No Big Deal

The story is going around that the initial Intel x86-64 processors isn’t compatible with Windows XP 64-bit Edition.

Actually, if you read the original story, you’ll find out that it’s the other way around.

At the time Microsoft released the public beta of this OS, Intel wasn’t in the picture. Therefore, some programmer figured that an easy way for the OS to determine whether or not it should be installed is for the OS to ask the CPU, “Who’s your daddy?” If the CPU answered back “Intel” or anything else besides “AMD,” the OS response is and ought to have been, “You are not for me,” and stop installing.

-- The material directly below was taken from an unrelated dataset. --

First-principles data

Calculations on a neutral Si-on-Zr antisite in ZrSiO4 [I41/amd] (36-atom cell, from the pure elements) with MACE-MPA-0 (machine-learned potential) yield a formation energy of 6.45 eV. With revTPSS, we obtain for neutral Se on the Zr site (Se_Zr) in Se1 Te1 Zr1 [P3m1, no. 156] (27-atom cell, μ_i = μ_i(pure element)) (remark: doubtful: it includes the strain energy of another functional's geometry) a formation energy of 3.98 eV. Calculations on a neutral P-on-Al antisite (next to 1 As and 3 P) in Al3PAs2 [P3m1] (under +1.2% of biaxial strain in the (0001) plane ({111} on the underlying cubic axes), 24-atom cell, from the pure elements) with GGA-PBEsol yield a formation energy of 2.57 eV. Calculations on a neutral B-site vacancy (V_B) (site 1 of 2) in magnesium aluminum boride Mg₂AlB₆ [P6/mmm, no. 191] (36-atom cell, μ_i = μ_i(pure element)) with r²SCAN (remark: doubtful: it includes the strain energy of another functional's geometry) yield a formation energy of 2.71 eV. With PET-OMat-S (machine-learned potential), we obtain for a neutral N-site vacancy (V_N) (next to 2 Ge and 2 Si) in Ge2 N4 Si1 [Imma, no. 74] (28-atom cell, μ_i = μ_i(pure element)) a formation energy of 2.17 eV. With PET-OMat-S (machine-learned potential), we obtain for a neutral P vacancy in B2NP [P3m1] (36-atom cell, from the pure elements) a formation energy of 2.41 eV. With MACE-MPA-0 (machine-learned potential), we obtain for a neutral Mo-site vacancy (V_Mo) (site 1 of 2) in Mo2 S1 Se7 Ta2 [P3m1, no. 156] (36-atom cell, μ_i = μ_i(pure element)) (remark: doubtful: it includes the strain energy of another functional's geometry) a formation energy of 3.77 eV. With GGA-PBEsol, we obtain for a neutral Al interstitial (Alᵢ) in cadmium indium aluminum oxide CdInAlO₄ [Imma, no. 74] (28-atom cell, μ_i = μ_i(pure element)) a formation energy of 0.94 eV. With rev-vdW-DF2, we obtain for neutral interstitial H (Hᵢ) in hexagonal molybdenum(IV) telluride (24-site supercell, μ_Te at the Te-rich limit) a formation energy of 0.58 eV. Calculations on a neutral Te-site vacancy (V_Te) (3-fold site) in a sheet of diantimony tritelluride (biaxial ε_∥ = -2%, cell size 45 atoms, Sb-rich chemical potentials) with r²SCAN (remark: doubtful: it includes the strain energy of another functional's geometry) yield a formation energy of 1.26 eV. With SevenNet-l3i5+D3(BJ) (machine-learned potential), we obtain for a neutral Mg-site vacancy (V_Mg) in magnesium zinc oxide MgZnO₂ [P-4m2, no. 115] (32-atom cell, μ_i = μ_i(pure element)) a formation energy of 8.25 eV. Calculations on a neutral O vacancy (site 2 of 6) in GaAl3O6 [Cm] (30-atom cell, from the pure elements) with r²SCAN (remark: doubtful: it includes the strain energy of another functional's geometry) yield a formation energy of 7.26 eV. Calculations on neutral As on the Ga site (As_Ga) (site 1 of 2) in Al4 As5 Ga2 P1 [P3m1, no. 156] (36-atom cell, μ_i = μ_i(pure element)) with GGA-PBEsol yield a formation energy of 2.01 eV. With RPBE, we obtain for a neutral Ge-site vacancy (V_Ge) (site 10 of 10) in Ge5 Si3 [P1, no. 1] (32-site supercell, μ_Si at the Si-rich limit) (remark: doubtful: it includes the strain energy of another functional's geometry) a formation energy of 2.07 eV. With vdW-DF-cx, we obtain for a neutral lattice vacancy (V_Ge) in lonsdaleite germanium (48-atom cell, μ_i = μ_i(pure element)) (remark: doubtful: it includes the strain energy of another functional's geometry) a formation energy of 1.59 eV. In the lab, Ge (diamond cubic, Fd-3m) shows a vacancy formation energy of 2 eV (approximate, charged vacancies, quenching). With GGA-PBE, we obtain for a neutral Zr interstitial (Zrᵢ) in Hf-Zr-Pb compound Hf₂Zr₃Pb [P-6m2, no. 187] (24-atom cell, μ_i = μ_i(pure element)) (remark: doubtful: it includes the strain energy of another functional's geometry) a formation energy of 5.01 eV. With r²SCAN, we obtain for a neutral Ge-site vacancy (V_Ge) (next to 3 Se and 3 Te) in Ge2 Se1 Sn1 Te2 [P3m1, no. 156] (24-atom cell, μ_i = μ_i(pure element)) (remark: doubtful: it includes the strain energy of another functional's geometry) a formation energy of 0.25 eV. Calculations on a neutral Ga-site vacancy (V_Ga) in 2H-silver gallate (32-atom cell, μ_i = μ_i(pure element)) with PET-OMat-S (machine-learned potential) yield a formation energy of 7.78 eV. Calculations on a neutral Cu-site vacancy (V_Cu) in magnesium copper zirconium carbide MgCu₂ZrC₂ [P4/mmm, no. 123] (24-atom cell, μ_i = μ_i(pure element)) with DFT-LDA (remark: doubtful: it includes the strain energy of another functional's geometry) yield a formation energy of 2.09 eV. Calculations on a neutral N-site vacancy (V_N) (site 3 of 4) in Ge1 N4 Si2 [P2₁/m, no. 11] (28-atom cell, μ_i = μ_i(pure element)) with RPBE (remark: doubtful: it includes the strain energy of another functional's geometry) yield a formation energy of 4.10 eV. With DFT-LDA, we obtain for a neutral Ga vacancy in GaAlO3 [R3c] (40-atom cell, from the pure elements) (remark: doubtful: it includes the strain energy of another functional's geometry) a formation energy of 9.82 eV. Calculations on a neutral P vacancy in NbSiP [P4/nmm] (24-atom cell, from the pure elements) with r²SCAN (remark: doubtful: it includes the strain energy of another functional's geometry) yield a formation energy of 2.38 eV. Calculations on neutral Ge on the Si site (Ge_Si) (site 1 of 2) in Ge1 O8 Si3 [Cmmm, no. 65] (24-atom cell, μ_i = μ_i(pure element)) with GGA-PBEsol yield a formation energy of 3.10 eV. With GGA-PBE, we obtain for a neutral Al-site vacancy (V_Al) in Al2 C1 Hf6 N1 [C2/m, no. 12] (30-atom cell, μ_i = μ_i(pure element)) (remark: doubtful: it includes the strain energy of another functional's geometry) a formation energy of 2.79 eV. With LAK, we obtain for a neutral N-site vacancy (V_N) (site 3 of 4) in yttrium scandium nitride YSc₂N₃ [P2/m, no. 10] (24-atom cell, μ_i = μ_i(pure element)) (remark: doubtful: it includes the strain energy of another functional's geometry) a formation energy of 3.96 eV. Calculations on a neutral O-site vacancy (V_O) (site 7 of 8) in magnesium zinc oxide MgZn₇O₈ [P3m1, no. 156] (48-atom cell, μ_i = μ_i(pure element)) with GGA-PBEsol yield a formation energy of 3.77 eV. Calculations on a neutral O-site vacancy (V_O) in N2 O1 Si1 Ti1 [Cc, no. 9] (30-atom cell, μ_i = μ_i(pure element)) with DFT-LDA (remark: doubtful: it includes the strain energy of another functional's geometry) yield a formation energy of 6.07 eV. With MACE-MPA-0 (machine-learned potential), we obtain for a neutral Cu-site vacancy (V_Cu) in Ti-Nb-Cu-Al compound TiNbCuAl₅ [P4/mmm, no. 123] (32-atom cell, μ_i = μ_i(pure element)) a formation energy of 1.35 eV. With GGA-PBEsol, we obtain for a neutral Fe vacancy (next to 10 Fe and 4 P) in Fe3P [I-4] (32-atom cell, Fe-rich) a formation energy of 1.20 eV. With GGA-PBE, we obtain for a neutral Y vacancy in Y2ScAlN4 [R-3m] (32-atom cell, from the pure elements) a formation energy of 7.91 eV. With GGA-PBEsol, we obtain for neutral interstitial C (Cᵢ) in hafnium zirconium nitride Hf₃ZrN₄ [Cm, no. 8] (40-atom cell, μ_i = μ_i(pure element)) (remark: doubtful: it includes the strain energy of another functional's geometry) a formation energy of 3.81 eV. Calculations on a neutral Sc vacancy in half-Heusler ScNiSb [F-43m] (24-atom cell, from the pure elements) with GGA-PBEsol yield a formation energy of 3.95 eV.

That’s just what Microsoft said happened. Of course, matters have changed since then. 🙂

So the problem isn’t with anything Intel did, or anything wrong with the chip itself, but rather what Microsoft did (and the action itself was perfectly reasonable at the time). If you took a Hammer and put “Intel” rather than “AMD” as part of the CPUID in the chip, it would be “incompatible” too, for exactly the same reason.

This in and-of-itself is a tiny correction, a couple lines of code, and if it was worth the bother, you could probably come up with a programming workaround.

However, as the article linked above points out, Microsoft already has made the necessary fix in build number 1164 of Windows XP 64-bit Edition, which is already being used by corporate testers. MS will release it publicly in the next version of its beta. This will probably be about the time when any x86-64 enabled chips will become publicly available for sale.

In short, now that we have the explanation from MS as to what happened, it’s a non-event.